Italy’s debt-to-GDP ratio is above 132 percent, up from 130 percent in 2013 and 120 percent in 2010.

And this brings us back to Greece’s newest bailout. It would appear, although strained yet again, that the EU is going to piece together yet another deal. Yes there are rumbling in the Bundestag and snarling about bridging finance, but a deal looks fairly firm at this point. Greek banks are about to re-open and, although there are still lingering capital controls, this is a sign that the ECB has been signalled to remove its foot from Greece’s neck. I have no doubt this will inevitably destroy yet another Greek Parliament, maybe not today, but it will come. The major issue, however, as I explained above is that nothing has actually been fixed.

As H&H showed last week the latest bailout is yet another cycle of funds back to the same creditors who argue about implementing it. Very little, if any, of the money will actually go to Greece while they are once again forced into deflationary policies, restructuring and confiscation of assets. I’m not saying, as I never have, that Greeks weren’t at fault in this, they were,  but that doesn’t change the fact that there is nothing new here and the outcome will be the same as it always inevitably was. Yes there are once again rumours of a debt moratorium after “commitment” has been shown, but this certainly isn’t new either.
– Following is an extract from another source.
Relaxed structures: Pnma SrNbO3(100) on Fd-3m MgAl2O4(110)

1 cell of SrNbO3(100) on 1 of MgAl2O4(110), with [001] along [1-10]; the film is strained by +0.3% and +0.1% in the plane and −0.1% along its normal. The learned potential PET-MAD placed the film on the substrate, for up to three pairs of terminations. DFT then relaxed up to 6 Å on each side of the interface, with the rest of the substrate held and the rest of the film rigid, and the same atoms of each slab alone.

The interface (28 Al, 14 Mg, 10 Nb, 86 O and 10 Sr atoms), relaxed in r2SCAN+rVV10:
148
Lattice="5.7005 0 0 0 8.0617 0 0 0 48" pbc="T T F"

Unfortunately it’s still politically and economically impossible. If Greece gets let off , why didn’t Ireland , Spain, Portugal, Lithuania …. and obviously Italy.

So on we plod into a sixth year of depression in Greece and although the term Grexit may disappear from the lexicon for a few months there is no doubt it will return. As I mentioned  the other day, one of our fellow bloggers used to say “money is just rules” and I don’t disagree. Money is a social construct held together with a belief in fairness and aspiration and a giant stick, not always in equal measure. In Greece whatever was left of the first two has now been shattered by the last 5 years and the recent humiliation of Tsipras. Only the stick remains.

The Greek people have reached to the far left and failed, with the big  stick now hanging over them and bleaker future already written, one wonders how long it will be before they reach for the far right and Europe will have come full circle.